Fear is not a guiding light. It summons none of us to our best selves. Fear of the other is not a foreign or a domestic policy; whether the fear-mongering be from the U.S. president-elect or the Israeli prime minister, we as American Jews know this: either Jewish ethics are applicable in all circumstances, or they aren’t really ethics. The things we believe in will either strengthen us through this darkness, or they aren’t really beliefs. 

May our last words reflect a life of principle and of integrity. May we live our days, as best we can, as we want to be remembered – each and every one of them. And may we live them in a supportive community that allows us to deepen those beliefs until they will hold us through the worst of times.

hazak, hazak v’nithazek, let us be strong, be strong and strengthen each other

 

Shabbat VaYeshev: Return, O Light, and We will Return to You

This is as dark as it’s going to get. From here on out, the light of the sun returns to us, slowly, day by day.

Darkness settles on us human beings like an oppressive cloak. Like Jacob and his sons in our parashat hashavua, we might even lose our grip on what’s real, and what’s really important. The darkness of their jealousy causes his brothers to sell Joseph into slavery and allow his father to believe that he is dead. The darkness of his grief turns Jacob away from his remaining sons. Love leads to hurt, becomes betrayal, and mires a family in misery.

The wisdom of our ancient tradition does not tell us to avoid darkness – we’ve been around too long to believe in such a possibility. Rather, we are invited to note that the eye has both a dark part and a white part, and it is out of the dark part that we see. (R. Berekhiah b’Rabi, Midrash Tanhuma to Exodus, commenting on Psalm 18.29) Light blinds the eye; it is only in darkness that we are able to see light.

Joseph, cast into the darkness of an Egyptian dungeon, embodies this insight. It is not by betrayal and hate that he is able to climb up out of that darkness. When he is offered success in Egyptian terms, he consistently applies the ethical terms he learned from his own tradition to those opportunities. His steady honesty leads toward blessings he can see in the greater light that dawns for him and, ultimately, for all Egypt, as he is able to use his position to create public policy to forestall the worst effects of a multi-year famine.

Some of us have been cast down into our own dungeons of darkness, flirting with despair and with helplessness, in these dark days. It has been harder to remember to be gentle with those we love, and kind to those with whom we share our communities. It is not only personal grief that turns one inward and can lead to more hurt than necessary. It’s not easy to find the strength that Joseph had, to banish the darkness through steady connection to one’s ethics and honesty. 

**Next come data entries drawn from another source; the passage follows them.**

Simulation summary

Ru6Pt6CuNi3 (space group No. 42) | BEEF-vdW | theoretical band gap Eg 0.00 eV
| Formula | Symmetry | Method | Drude plasma frequency [eV] | Fermi velocity vF (rms) [×10⁶ m/s] | Total density of states at EF (spin up + spin down) [per eV per atom] | Dimensionless electron–phonon coupling (EPC) strength λ | Electron-phonon coupling parameter for transport | Energy below which phonons contribute 50% of the transport coupling constant λtr [meV] |
|---|---|---|---|---|---|---|---|---|
| Ca5YZn6 | Cmmm | r²SCAN | 4.8 | 0.59 | 0.60 | 0.45 | 0.49 | 9.6 |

| formula | symmetry | system | method | result |
|---|---|---|---|---|
| intermetallic Sc2Fe3Ir | R-3m | - | DFT (r2SCAN) | modulus of elasticity in shear 79 GPa; E 200 GPa |
| Ti2Mo2C3 | C2/m | (201) surface | DFT-PBEsol | work function Φ 4.0 eV |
Calculations on Lu₂WO₆ in P321, trigonal with r2SCAN meta-GGA yield a calculated band-gap energy of 3.4 eV.

With HSE06 hybrid DFT, we obtain for Cr₂Zr₂SiO₁₂ in Pbcn, orthorhombic a calculated band-gap energy of 3.2 eV.

With DD-r2SCANH with spin-orbit coupling, we obtain for K₂CaBr₄ in Pbam, orthorhombic a calculated band-gap energy of 7.3 eV.

Calculations on Cu₇GaAl₆O₁₄ in P6₃/m, hexagonal with HSE06 hybrid DFT yield a calculated band-gap energy of 3.4 eV.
At the PBEsol on r2SCAN+rVV10 geometries level, a zero-bias MIM junction of FE Hf$_{0.5}$Zr$_{0.5}$O$_{2}$(001) (Pca2_1) with W(110) on both sides (8 cation planes thick, ordered alloy, bcc W strained to fit the film, abrupt single-domain model, polarization counted from cubic fluorite, with 1 O added for each outermost cation at its top interface, polarized toward the top interface) (remark: not checked against measurements; includes any change in the interface's reconstruction) shows an uncorrected oxygen incorporation energy at the stoichiometric interface with respect to O$_{2}$ at 0 K of -3.84 eV per O added.
According to r2SCAN+rVV10, a shorted MIM capacitor with a wurtzite Al$_{0.67}$Sc$_{0.33}$N(0001) dielectric and Al(111) electrodes (8 cation planes thick, ordered alloy with zigzag chains of the rarer cation, fcc Al strained to fit the film, abrupt single-domain model, with 1/3 O added for each outermost cation at its top interface, polarized away from the top interface) (remark: not checked against measurements; an electrode reconstructed; an electrode reconstructed in the reference capacitor; includes any change in the interface's reconstruction) has an uncorrected oxygen incorporation energy at the stoichiometric interface with respect to O$_{2}$ at 0 K of -4.74 eV per O added.
According to RPBE on r2SCAN+rVV10 geometries, an orthorhombic (Pca2_1) Hf$_{0.5}$Zr$_{0.5}$O$_{2}$(001) ferroelectric capacitor with Ti-terminated TiN(111) electrodes at zero bias (8 cation planes thick, ordered alloy, rock-salt TiN strained to fit the film, abrupt single-domain model, polarization counted from cubic fluorite, with 1/2 O added for each outermost cation at its top interface, polarized toward the top interface) (remark: not checked against measurements; the reference film became distorted at an interface; includes any change in the interface's reconstruction) has an uncorrected oxygen incorporation energy at the stoichiometric interface with respect to O$_{2}$ at 0 K of -4.65 eV per O added.
According to r2SCAN+rVV10, a zero-bias MIM junction of FE Hf$_{0.5}$Zr$_{0.5}$O$_{2}$(111) (Pca2_1) with Ru(0001) on both sides (6 cation planes thick, ordered alloy, hcp Ru strained to fit the film, abrupt single-domain model, polarization counted from cubic fluorite, with 1/4 O added for each outermost cation at its top interface, polarized away from the top interface) (remark: not checked against measurements; includes any change in the interface's reconstruction) has an uncorrected oxygen incorporation energy at the stoichiometric interface with respect to O$_{2}$ at 0 K of -2.41 eV per O added.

First-principles data

* Nb1 Si4 Ta1 Ti2 (Pmmm, no. 47), +1.6% biaxial strain in the (010) plane, other dimensions held: DFT (PBE) mean nearest-neighbour distance 2.624 Å, shortest bond length from Si to its first coordination sphere 2.607 Å, d_max from Si to its first coordination shell 3.003 Å
* Hf1 S4 Zr1, freestanding sheet: r2SCAN+rVV10 harmonic average of the effective mass of holes over crystal directions 0.265 m_0
* GdAl12Pb16 (I-43m): PBE+U maximum local spin moment 6.980 Bohr magnetons
* F4 K1 Mn1 Rb1 (I4mm, no. 107): SevenNet-0+D3(BJ) (machine-learned potential) C44 14.26 GPa, Poisson's ratio (Voigt–Reuss–Hill average) 0.293, longitudinal sound speed in the polycrystalline material 4.308 km s⁻¹, polycrystalline shear wave velocity 2.332 km s⁻¹, ΘD (elastic) 298.1 K
* Al1 N6 Sc5 (C2/m, no. 12): r2SCAN meta-GGA heat of formation -2.01 eV per atom
* Fe4MnSi3 (Amm2): DFT (PBE) magnetic moment 1.08 μB per atom; vs experiment: Fe4MnSi3 (alloy, P63/mcm): saturation moment per atom 0.9523 μB (20 K, vibrating-sample magnetometry)
* Al1 Ga3 N4 (Cm, no. 8), -3% biaxial strain in the (010) plane, other dimensions held: HSE06@PBE theoretical band gap 3.96 eV; vs experiment: Al0.25Ga0.75N (alloy, amorphous): optical gap 4.1 eV (film, from transmission cutoff near 300 nm, UV-visible transmission)
* chalcopyrite AgGaSe₂: DFT-LDA cell volume per atom 24.1 A^3/atom; vs experiment: volume 24.26 Å³/atom (diffraction)
* Al1 Ga2 N3 (I4̄m2, no. 119): DFT (PBE) modulus of rigidity (Hill average) 107.9 GPa, Hill-averaged Young's modulus 269.3 GPa, C11 356.1 GPa, C12 44.16 GPa, C13 136.5 GPa
* Li2 O2 Pd1 (Immm, no. 71): DFT (PBE) minimum optical phonon frequency ω_min at the Γ point (imaginary modes negative) 209.8 cm⁻¹, mean high-frequency relative permittivity 5.394
* Gd2O2Se (P-3m1), -0.75% uniaxial strain along [0001]: SevenNet-l3i5+D3(BJ) (machine-learned potential) strain energy 0.412 meV per atom, axial stress under uniaxial loading (tensile positive) -0.985 GPa
* La1 Pb1 Sc1 (I4/mmm, no. 139): PET-OMAD-S (machine-learned potential) heat of formation -0.49 eV per atom
* Br1 Cl3 Cs2 Rb2 (P4mm, no. 99): PBE+D4 cell volume per atom 35.2 A^3/atom
* As4 Ga3 In3 Sb2 (Pm, no. 6): DFT (PBEsol) cell volume per atom 27.5 A^3/atom
* β-Si3N4 (P63/m), +1% biaxial strain in the (10-10) plane, other dimensions held: GFN1-xTB (tight binding) electron effective mass 1.28 m_0; vs experiment: Si3N4 (amorphous): electron mass 0.5 m_e (film, approximate value)
* Cu2 Hf1 Si4 Zr1 (P4mm, no. 99): PET-OMat-S (machine-learned potential) heat of formation -0.49 eV per atom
When As on Hf's site in monoclinic HfO2 (P21/c) (net spin 1 μB at charge -4 and 0 μB at charge -5) is calculated with DD-r²SCAN (remark: it has rearranged away from the named sites; one charge is never the lowest (negative U); such values missed their lab check), the emission width at 0 K (electron capture at charge -4) is 0.44 eV.

We ran HISS on arsenic replacing nitrogen in beta-Si3N4 (on N bonded to 3 Si at 1.74 Å on average, magnetization 1 μB per cell at charge +1 and 0 μB per cell at charge 0, not the lowest-energy form at charge +1) (remark: one charge is never the lowest (negative U); such values missed their lab check) and found that its emission width at 0 K (electron capture at charge +1) is 0.57 eV.

When interstitial iridium in wurtzite GaN (P63mc) (μ_tot(q = +2) = 1 μB, μ_tot(q = +1) = 0 μB) is calculated with hybrid DFT (HSE06) (remark: one charge is never the lowest (negative U); such values missed their lab check), the emission width at 0 K (electron capture at charge +2) is 0.43 eV.

When a native silicon interstitial neighboring substitutional tin in diamond cubic Si (Fd-3m) (μ_tot(q = +2) = 0 μB, μ_tot(q = +1) = 1 μB) is calculated with HISS (remark: one charge is never the lowest (negative U); such values missed their lab check), the emission width at 0 K (hole capture at charge +1) is 0.21 eV.

We ran DD-r²SCAN on a carbon vacancy neighboring boron replacing silicon in 4H-SiC (P63mc) (at the h site of C and the k site of Si, spin moment 1 μB in charge state 0 and 0 μB in charge state -1) (remark: such values missed their lab check) and found that its emission width at 0 K (hole capture at charge -1) is 0.40 eV.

| Formula | Space group | Case | Theory | Remark | Result | measured |
|---|---|---|---|---|---|---|
| alpha-cristobalite SiO2(001) slab | P41212 | 8.8 Å thin film | DFT (PBE) | - | mean NN distance 1.596 angstrom; film thickness measured between the outermost atomic centers 8.123 angstrom; min. internuclear distance 1.527 angstrom | - |
| tetragonal iron chloride FeCl2(100) slab | P42/mnm | 14.8 Å thin film | DFT (PBE) | not the ground state | theoretical band-gap energy 0.00 eV | - |
| monoclinic Ge5STe4(010) slab | Cm | 8.3 Å thin film | DFT (LDA) | - | ionization potential (IP) 5.06 eV | - |
| W3Mo2 intermetallic | - | (100) surface slab, approximately 13 Å thick, {211} in cubic notation, with ruthenium replacing the outermost tungsten | WC | - | electronic DOS in a window of about ±0.2 eV centered on the Fermi energy 0.915 states/eV per atom | - |
| monoclinic InGaAlBP4 | Cm | - | DFT (r2SCAN) | - | theoretical band-gap energy 0.74 eV | - |
| Ge-IV | - | - | DFT (PBEsol) | - | volume 21.0 Å^3/atom | Ge (Fd-3m): volume = 22.63 Å³/atom (diffraction) |
| FePtGeSi | P21 | (100) surface, 14.2 Å film | DFT (PBEsol) | doubtful | work function Φ 4.71 eV | - |
| TaNbCN | P3m1 | - | PET-OMat-S (machine-learned potential) | - | bulk modulus K 302 GPa | - |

How did Joseph manage it? What allowed him to see the light in the midst of the darkness that surrounded him? According to our tradition, it was because he never forgot the place from which he came and the people who came before him. He was able to see much more than light; because he remembered who he was and where he was from, he was able to see light’s Source.

We are taught that each of us is a reflection of G*d. That does not mean that we look, physically, like G*d. What we “see,” in the reflection that is each of us, is not carried on the wavelength of visible light. It is memory that communicates the resemblance between Creator and Creation. Memory is not a personal reverie; it is a collective, pulsing river of light, carrying the story of who we are, back and forth, all life long, creating us and forming G*d. Each individual’s memory illuminates a small part of the darkness that surrounds us.    

And so Hanukkah comes to remind us, just exactly at the right time, that darkness is nothing but an invitation to believe in our ability to kindle light, and to see in that light much more than the present reality it illuminates. Our Havdalah candle tomorrow evening leads directly to the kindling of the first light of the Hanukkiyah, as if already to encourage us to see how the spark becomes a bigger flame when we remember all the Hanukkah holidays that have come before, and all those who kindled light before us.

This, we pray, is as dark as it’s going to get. From here on out, may light of our own kindling return to us, slowly, day by day.